### Task brief
Output the data in full and exactly as presented.

### Data excerpt
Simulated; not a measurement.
{"formula": "K3Ag2CrF9", "space_group": "P-3m1", "property": "electric field gradients and quadrupole couplings", "method": {"name": "r²SCAN+U (U = 1 eV on Cr)", "program": "dft", "known_error": "In our tests on 74 crystals, none a known magnet or with a U, 83 quadrupole couplings lay typically 10% from the measured ones, but small ones can be far off, and in four salts with nearly degenerate d orbitals Fe's Mössbauer splittings were mostly 1.6 to 3 times too large."}, "notes": ["The gradients are for atoms at rest. Vzz is the tensor's principal value of largest size. A coupling is the size of eQVzz/h, for the isotope's tabulated quadrupole moment Q (Stone, IAEA, INDC(NDS)-0833, 2021). A site's number counts its element's sites in the structure's order.", "The gradients are those of the magnetic state, whose order, uneven filling of the orbitals or slight distortion can give a site a gradient or an asymmetry that the structure's symmetry forbids. Where it makes a site's atoms differ, the largest is given. An NQR line leaves out the hyperfine field of that order, which would split it.", "The remaining notes are on the crystal's structure and ground state.", "r²SCAN+U can choose the wrong magnetic order, or give one to a crystal that really has none."], "caution": "Some of these results are doubtful; see the notes after them.", "structure": {"cell": {"a": 6.057, "c": 7.396}, "sites": [["K", "1a", 0, 0, 0], ["K", "2d", "1/3", "2/3", 0.302], ["Ag", "2d", "1/3", "2/3", 0.8185], ["Cr", "1b", 0, 0, 0.5], ["F", "3e", 0.5, 0, 0], ["F", "6i", 0.1487, 0.8513, 0.6494]], "relaxed_in": "r²SCAN+U (U = 1 eV on Cr)", "starting_structure": "a calculated one from the Alexandria database"}, "values": {"sites": {"K1": {"Vzz_1e21_V_per_m2": 0.18, "asymmetry": 0.0, "Vzz_axis": "along c", "isotope": "39K", "quadrupole_coupling_size_MHz": 0.268, "highest_NQR_line_MHz": 0.134}, "K2": {"Vzz_1e21_V_per_m2": -0.41, "asymmetry": 0.0, "Vzz_axis": "along c", "isotope": "39K", "quadrupole_coupling_size_MHz": 0.603, "highest_NQR_line_MHz": 0.301}, "Ag": {"Vzz_1e21_V_per_m2": 0.0}, "Cr": {"Vzz_1e21_V_per_m2": -0.03}, "F1": {"Vzz_1e21_V_per_m2": 11.3, "asymmetry": 0.0}, "F2": {"Vzz_1e21_V_per_m2": 9.95, "asymmetry": 0.01}}}, "ground_state": {"method": "r²SCAN+U", "program": "dft", "energy_above_hull_meV_per_atom": 22, "magnetic_order": "ferromagnetic"}, "notes_on_the_results": {"notes": ["At Ag, Vzz is under 0.005 in size, and is counted as zero.", "At Cr, F1 and F2, a coarser mesh of k-points may change the gradient by up to a quarter, or by 0.04 × 10²¹ V/m² where it is small.", "At Cr the asymmetry comes out as 0.00, and 53Cr's coupling and highest NQR line as 0.117 and 0.058 MHz. Only Vzz is given as a value, and it shows only that the gradient is near zero, since in a metal so small a one may be mostly the k-mesh's noise.", "The remaining notes are on the crystal's structure and ground state.", "The Cr ions lie on a symmetry axis and, by a rough count from the net moment, may have their d level partly filled. Uniform strains that split it led to no clearly lower state, but no run started from a Jahn–Teller distortion that alternates from ion to ion. So r²SCAN+U could have missed a gap that needs such a distortion, or an order of the orbitals or charges.", "The electrons with a U may settle in several states, and this is the lowest that a search found in this cell.", "The ground state's Fermi level lies about 0.2 eV below a gap of about 2.7 eV, with 1 hole between them for every 15 atoms.", "The crystal comes out as a metal with its U, which suits insulators: a U favours moments, and an order of charges or orbitals that would open a gap can be missed."]}, "run_times": {"this_property": ["r²SCAN+U single point with electric field gradients, 2 runs (15 atoms, spin-polarised): 31 s (972 k-points) and 40 s (448 k-points) on 16 vCPUs."]}}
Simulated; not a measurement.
{"formula": "La5Ga2As", "space_group": "I4/mcm", "property": "a calculation that gave no result", "of": {"calculation": "the spins' linear response", "settings": {"transition": "Curie", "functional": "r2SCAN"}}, "method": {"name": "the spins' linear response, for the crystal as relaxed in r²SCAN", "program": "dft"}, "caution": "The crystal's structure or ground state is in some doubt; see the notes after the results.", "structure": {"cell": {"a": 8.454, "c": 12.96}, "sites": [["La", "4c", 0, 0, 0], ["La", "16l", 0.1681, 0.6681, 0.1506], ["Ga", "8h", 0.3737, 0.8737, 0], ["As", "4a", 0, 0, 0.25]], "relaxed_in": "r²SCAN", "starting_structure": "a guess, made by putting other elements into a known structure and scaling its cell"}, "ground_state": {"method": "r²SCAN", "program": "dft", "energy_above_hull_meV_per_atom": 58, "magnetic_order": "ferromagnetic"}, "notes_on_the_results": {"notes": ["The calculation in r²SCAN gave no ordering temperature. The response couldn't be completed, as happens where a moment dies on the finer mesh or the state is unstable, so there are no values.", "The remaining notes are on the crystal's structure and ground state.", "DFT often gives a metal weak moments that the real one lacks, so this one's may not be real."]}, "run_times": {"this_calculation": ["r²SCAN single point (16 atoms, 75 k-points, spin-polarised, light settings): 1.8 min on 4 vCPUs (Intel Xeon).", "r²SCAN single point with exchange couplings, stopped by an error (16 atoms, 6×6×6 k-mesh, spin-polarised): 82 s on 16 vCPUs (AMD EPYC).", "Together these used 29 vCPU-minutes."]}}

### The completed task
Simulated; not a measurement.
{"formula": "K3Ag2CrF9", "space_group": "P-3m1", "property": "electric field gradients and quadrupole couplings", "method": {"name": "r²SCAN+U (U = 1 eV on Cr)", "program": "dft", "known_error": "In our tests on 74 crystals, none a known magnet or with a U, 83 quadrupole couplings lay typically 10% from the measured ones, but small ones can be far off, and in four salts with nearly degenerate d orbitals Fe's Mössbauer splittings were mostly 1.6 to 3 times too large."}, "notes": ["The gradients are for atoms at rest. Vzz is the tensor's principal value of largest size. A coupling is the size of eQVzz/h, for the isotope's tabulated quadrupole moment Q (Stone, IAEA, INDC(NDS)-0833, 2021). A site's number counts its element's sites in the structure's order.", "The gradients are those of the magnetic state, whose order, uneven filling of the orbitals or slight distortion can give a site a gradient or an asymmetry that the structure's symmetry forbids. Where it makes a site's atoms differ, the largest is given. An NQR line leaves out the hyperfine field of that order, which would split it.", "The remaining notes are on the crystal's structure and ground state.", "r²SCAN+U can choose the wrong magnetic order, or give one to a crystal that really has none."], "caution": "Some of these results are doubtful; see the notes after them.", "structure": {"cell": {"a": 6.057, "c": 7.396}, "sites": [["K", "1a", 0, 0, 0], ["K", "2d", "1/3", "2/3", 0.302], ["Ag", "2d", "1/3", "2/3", 0.8185], ["Cr", "1b", 0, 0, 0.5], ["F", "3e", 0.5, 0, 0], ["F", "6i", 0.1487, 0.8513, 0.6494]], "relaxed_in": "r²SCAN+U (U = 1 eV on Cr)", "starting_structure": "a calculated one from the Alexandria database"}, "values": {"sites": {"K1": {"Vzz_1e21_V_per_m2": 0.18, "asymmetry": 0.0, "Vzz_axis": "along c", "isotope": "39K", "quadrupole_coupling_size_MHz": 0.268, "highest_NQR_line_MHz": 0.134}, "K2": {"Vzz_1e21_V_per_m2": -0.41, "asymmetry": 0.0, "Vzz_axis": "along c", "isotope": "39K", "quadrupole_coupling_size_MHz": 0.603, "highest_NQR_line_MHz": 0.301}, "Ag": {"Vzz_1e21_V_per_m2": 0.0}, "Cr": {"Vzz_1e21_V_per_m2": -0.03}, "F1": {"Vzz_1e21_V_per_m2": 11.3, "asymmetry": 0.0}, "F2": {"Vzz_1e21_V_per_m2": 9.95, "asymmetry": 0.01}}}, "ground_state": {"method": "r²SCAN+U", "program": "dft", "energy_above_hull_meV_per_atom": 22, "magnetic_order": "ferromagnetic"}, "notes_on_the_results": {"notes": ["At Ag, Vzz is under 0.005 in size, and is counted as zero.", "At Cr, F1 and F2, a coarser mesh of k-points may change the gradient by up to a quarter, or by 0.04 × 10²¹ V/m² where it is small.", "At Cr the asymmetry comes out as 0.00, and 53Cr's coupling and highest NQR line as 0.117 and 0.058 MHz. Only Vzz is given as a value, and it shows only that the gradient is near zero, since in a metal so small a one may be mostly the k-mesh's noise.", "The remaining notes are on the crystal's structure and ground state.", "The Cr ions lie on a symmetry axis and, by a rough count from the net moment, may have their d level partly filled. Uniform strains that split it led to no clearly lower state, but no run started from a Jahn–Teller distortion that alternates from ion to ion. So r²SCAN+U could have missed a gap that needs such a distortion, or an order of the orbitals or charges.", "The electrons with a U may settle in several states, and this is the lowest that a search found in this cell.", "The ground state's Fermi level lies about 0.2 eV below a gap of about 2.7 eV, with 1 hole between them for every 15 atoms.", "The crystal comes out as a metal with its U, which suits insulators: a U favours moments, and an order of charges or orbitals that would open a gap can be missed."]}, "run_times": {"this_property": ["r²SCAN+U single point with electric field gradients, 2 runs (15 atoms, spin-polarised): 31 s (972 k-points) and 40 s (448 k-points) on 16 vCPUs."]}}
Simulated; not a measurement.
{"formula": "La5Ga2As", "space_group": "I4/mcm", "property": "a calculation that gave no result", "of": {"calculation": "the spins' linear response", "settings": {"transition": "Curie", "functional": "r2SCAN"}}, "method": {"name": "the spins' linear response, for the crystal as relaxed in r²SCAN", "program": "dft"}, "caution": "The crystal's structure or ground state is in some doubt; see the notes after the results.", "structure": {"cell": {"a": 8.454, "c": 12.96}, "sites": [["La", "4c", 0, 0, 0], ["La", "16l", 0.1681, 0.6681, 0.1506], ["Ga", "8h", 0.3737, 0.8737, 0], ["As", "4a", 0, 0, 0.25]], "relaxed_in": "r²SCAN", "starting_structure": "a guess, made by putting other elements into a known structure and scaling its cell"}, "ground_state": {"method": "r²SCAN", "program": "dft", "energy_above_hull_meV_per_atom": 58, "magnetic_order": "ferromagnetic"}, "notes_on_the_results": {"notes": ["The calculation in r²SCAN gave no ordering temperature. The response couldn't be completed, as happens where a moment dies on the finer mesh or the state is unstable, so there are no values.", "The remaining notes are on the crystal's structure and ground state.", "DFT often gives a metal weak moments that the real one lacks, so this one's may not be real."]}, "run_times": {"this_calculation": ["r²SCAN single point (16 atoms, 75 k-points, spin-polarised, light settings): 1.8 min on 4 vCPUs (Intel Xeon).", "r²SCAN single point with exchange couplings, stopped by an error (16 atoms, 6×6×6 k-mesh, spin-polarised): 82 s on 16 vCPUs (AMD EPYC).", "Together these used 29 vCPU-minutes."]}}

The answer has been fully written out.